- _HOW TO COMPLETE THIS TASK_
Starting at the line containing "3R-YCuO2 & - &" and ending at the line containing "NbTeI3 & P2/c, no.", print every line of the material below exactly, both ends included, and stop there.

+===+

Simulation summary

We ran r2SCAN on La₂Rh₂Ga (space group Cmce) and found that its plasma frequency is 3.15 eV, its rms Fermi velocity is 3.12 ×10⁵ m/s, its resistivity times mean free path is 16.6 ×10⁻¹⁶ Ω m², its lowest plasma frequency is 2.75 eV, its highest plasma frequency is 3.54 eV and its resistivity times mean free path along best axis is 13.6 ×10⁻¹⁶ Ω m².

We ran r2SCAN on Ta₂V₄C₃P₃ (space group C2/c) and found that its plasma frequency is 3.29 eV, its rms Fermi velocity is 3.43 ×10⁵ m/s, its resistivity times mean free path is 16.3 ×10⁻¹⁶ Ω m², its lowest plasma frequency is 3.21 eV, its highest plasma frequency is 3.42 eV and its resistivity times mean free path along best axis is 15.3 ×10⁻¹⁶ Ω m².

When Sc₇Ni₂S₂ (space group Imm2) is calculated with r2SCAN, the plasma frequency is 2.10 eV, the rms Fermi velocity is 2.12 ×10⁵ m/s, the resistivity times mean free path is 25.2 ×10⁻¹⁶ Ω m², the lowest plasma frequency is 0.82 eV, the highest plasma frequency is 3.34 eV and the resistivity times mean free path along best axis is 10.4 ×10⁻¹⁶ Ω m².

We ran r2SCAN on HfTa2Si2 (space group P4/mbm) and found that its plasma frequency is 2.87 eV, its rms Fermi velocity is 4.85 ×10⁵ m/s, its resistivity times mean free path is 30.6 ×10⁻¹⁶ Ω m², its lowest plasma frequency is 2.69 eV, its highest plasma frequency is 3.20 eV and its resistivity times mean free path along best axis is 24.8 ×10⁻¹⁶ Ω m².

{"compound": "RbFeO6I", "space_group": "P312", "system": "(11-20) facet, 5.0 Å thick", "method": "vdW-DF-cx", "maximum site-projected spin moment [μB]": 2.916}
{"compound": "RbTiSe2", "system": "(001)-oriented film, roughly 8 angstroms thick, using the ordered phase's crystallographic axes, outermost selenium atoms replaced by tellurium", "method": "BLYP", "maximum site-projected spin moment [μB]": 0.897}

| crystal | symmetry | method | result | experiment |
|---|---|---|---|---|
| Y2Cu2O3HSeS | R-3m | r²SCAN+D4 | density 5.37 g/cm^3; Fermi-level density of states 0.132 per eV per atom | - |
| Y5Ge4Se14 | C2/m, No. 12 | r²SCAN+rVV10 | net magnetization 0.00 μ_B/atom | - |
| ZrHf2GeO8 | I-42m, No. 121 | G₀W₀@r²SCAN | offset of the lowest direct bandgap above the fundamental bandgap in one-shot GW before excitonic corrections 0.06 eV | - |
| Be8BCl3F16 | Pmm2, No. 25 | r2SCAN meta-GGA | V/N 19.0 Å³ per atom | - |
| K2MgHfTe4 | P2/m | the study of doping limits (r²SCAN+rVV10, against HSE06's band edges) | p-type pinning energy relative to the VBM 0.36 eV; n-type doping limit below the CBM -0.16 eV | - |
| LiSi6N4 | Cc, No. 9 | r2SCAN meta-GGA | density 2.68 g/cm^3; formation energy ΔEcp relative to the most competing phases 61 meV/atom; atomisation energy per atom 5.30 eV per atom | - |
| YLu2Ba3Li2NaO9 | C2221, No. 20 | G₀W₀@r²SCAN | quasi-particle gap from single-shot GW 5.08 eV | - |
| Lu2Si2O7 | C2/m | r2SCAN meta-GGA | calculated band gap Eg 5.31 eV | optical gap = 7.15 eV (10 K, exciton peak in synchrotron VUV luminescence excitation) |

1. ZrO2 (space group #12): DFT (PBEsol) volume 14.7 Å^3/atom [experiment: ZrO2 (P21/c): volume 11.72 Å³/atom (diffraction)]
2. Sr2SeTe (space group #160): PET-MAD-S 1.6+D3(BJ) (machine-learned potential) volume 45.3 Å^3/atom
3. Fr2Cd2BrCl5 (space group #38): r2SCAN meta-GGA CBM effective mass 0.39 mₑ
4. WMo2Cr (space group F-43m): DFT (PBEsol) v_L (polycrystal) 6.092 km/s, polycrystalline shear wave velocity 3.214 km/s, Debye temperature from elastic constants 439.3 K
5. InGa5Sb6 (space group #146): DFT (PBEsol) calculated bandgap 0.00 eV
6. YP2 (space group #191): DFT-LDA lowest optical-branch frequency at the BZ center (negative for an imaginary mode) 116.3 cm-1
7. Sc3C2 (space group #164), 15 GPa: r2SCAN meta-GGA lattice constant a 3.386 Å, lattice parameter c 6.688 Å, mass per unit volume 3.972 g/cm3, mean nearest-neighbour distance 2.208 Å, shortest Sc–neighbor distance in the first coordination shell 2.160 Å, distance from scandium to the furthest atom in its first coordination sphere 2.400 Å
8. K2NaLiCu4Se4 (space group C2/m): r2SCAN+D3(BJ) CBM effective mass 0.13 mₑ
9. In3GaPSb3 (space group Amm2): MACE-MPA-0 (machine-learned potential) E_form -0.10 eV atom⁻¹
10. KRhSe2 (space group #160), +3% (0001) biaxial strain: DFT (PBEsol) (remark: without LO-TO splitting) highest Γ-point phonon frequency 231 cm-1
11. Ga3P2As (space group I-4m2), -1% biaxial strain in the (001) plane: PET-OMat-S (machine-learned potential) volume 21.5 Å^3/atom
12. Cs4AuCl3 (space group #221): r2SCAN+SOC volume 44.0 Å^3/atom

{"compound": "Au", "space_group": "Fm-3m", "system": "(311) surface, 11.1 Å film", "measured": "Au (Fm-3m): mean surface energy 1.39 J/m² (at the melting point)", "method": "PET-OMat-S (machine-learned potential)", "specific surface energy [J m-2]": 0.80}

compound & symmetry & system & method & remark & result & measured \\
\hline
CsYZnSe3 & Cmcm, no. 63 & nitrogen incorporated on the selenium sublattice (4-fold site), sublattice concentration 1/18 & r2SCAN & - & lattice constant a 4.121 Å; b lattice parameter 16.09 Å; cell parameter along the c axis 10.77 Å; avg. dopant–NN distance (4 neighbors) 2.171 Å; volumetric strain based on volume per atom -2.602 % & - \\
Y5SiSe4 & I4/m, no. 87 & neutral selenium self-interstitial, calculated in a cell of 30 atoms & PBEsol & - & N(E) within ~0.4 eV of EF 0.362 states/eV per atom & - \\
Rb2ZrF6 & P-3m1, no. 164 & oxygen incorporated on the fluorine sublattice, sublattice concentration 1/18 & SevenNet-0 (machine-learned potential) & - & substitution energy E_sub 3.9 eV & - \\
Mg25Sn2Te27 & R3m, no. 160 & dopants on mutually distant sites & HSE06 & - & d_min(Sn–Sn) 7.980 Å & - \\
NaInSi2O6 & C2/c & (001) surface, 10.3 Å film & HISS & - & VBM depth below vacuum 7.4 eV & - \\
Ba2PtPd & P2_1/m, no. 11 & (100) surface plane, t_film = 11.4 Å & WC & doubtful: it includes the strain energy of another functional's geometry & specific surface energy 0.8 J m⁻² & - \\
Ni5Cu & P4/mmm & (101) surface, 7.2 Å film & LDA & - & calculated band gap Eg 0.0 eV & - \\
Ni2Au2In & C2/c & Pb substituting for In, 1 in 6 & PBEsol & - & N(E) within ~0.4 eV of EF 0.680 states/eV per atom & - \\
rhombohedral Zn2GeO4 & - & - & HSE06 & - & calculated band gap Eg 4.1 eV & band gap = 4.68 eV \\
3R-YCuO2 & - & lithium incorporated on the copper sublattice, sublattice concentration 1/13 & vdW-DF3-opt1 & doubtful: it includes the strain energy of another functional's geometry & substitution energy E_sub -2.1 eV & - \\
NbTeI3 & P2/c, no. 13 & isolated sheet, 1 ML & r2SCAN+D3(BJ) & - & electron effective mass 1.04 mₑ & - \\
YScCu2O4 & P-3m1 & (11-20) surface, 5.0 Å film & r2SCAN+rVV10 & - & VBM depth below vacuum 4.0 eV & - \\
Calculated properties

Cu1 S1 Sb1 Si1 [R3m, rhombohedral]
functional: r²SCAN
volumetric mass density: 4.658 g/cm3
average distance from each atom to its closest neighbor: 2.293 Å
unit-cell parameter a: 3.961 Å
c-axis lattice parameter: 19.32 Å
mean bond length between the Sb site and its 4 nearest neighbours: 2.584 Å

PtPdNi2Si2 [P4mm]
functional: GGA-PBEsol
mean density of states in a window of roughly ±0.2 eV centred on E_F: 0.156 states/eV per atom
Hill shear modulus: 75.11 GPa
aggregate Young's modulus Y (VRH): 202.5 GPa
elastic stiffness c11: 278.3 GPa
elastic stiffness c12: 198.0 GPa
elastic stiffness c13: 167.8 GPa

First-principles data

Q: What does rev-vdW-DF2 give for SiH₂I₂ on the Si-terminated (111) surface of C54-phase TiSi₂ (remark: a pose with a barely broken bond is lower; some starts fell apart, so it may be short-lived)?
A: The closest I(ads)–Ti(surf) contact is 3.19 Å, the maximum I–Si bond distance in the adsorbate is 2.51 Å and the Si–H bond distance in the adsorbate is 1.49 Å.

+===+

- _ANSWER SPACE_
3R-YCuO2 & - & lithium incorporated on the copper sublattice, sublattice concentration 1/13 & vdW-DF3-opt1 & doubtful: it includes the strain energy of another functional's geometry & substitution energy E_sub -2.1 eV & - \\
NbTeI3 & P2/c, no. 13 & isolated sheet, 1 ML & r2SCAN+D3(BJ) & - & electron effective mass 1.04 mₑ & - \\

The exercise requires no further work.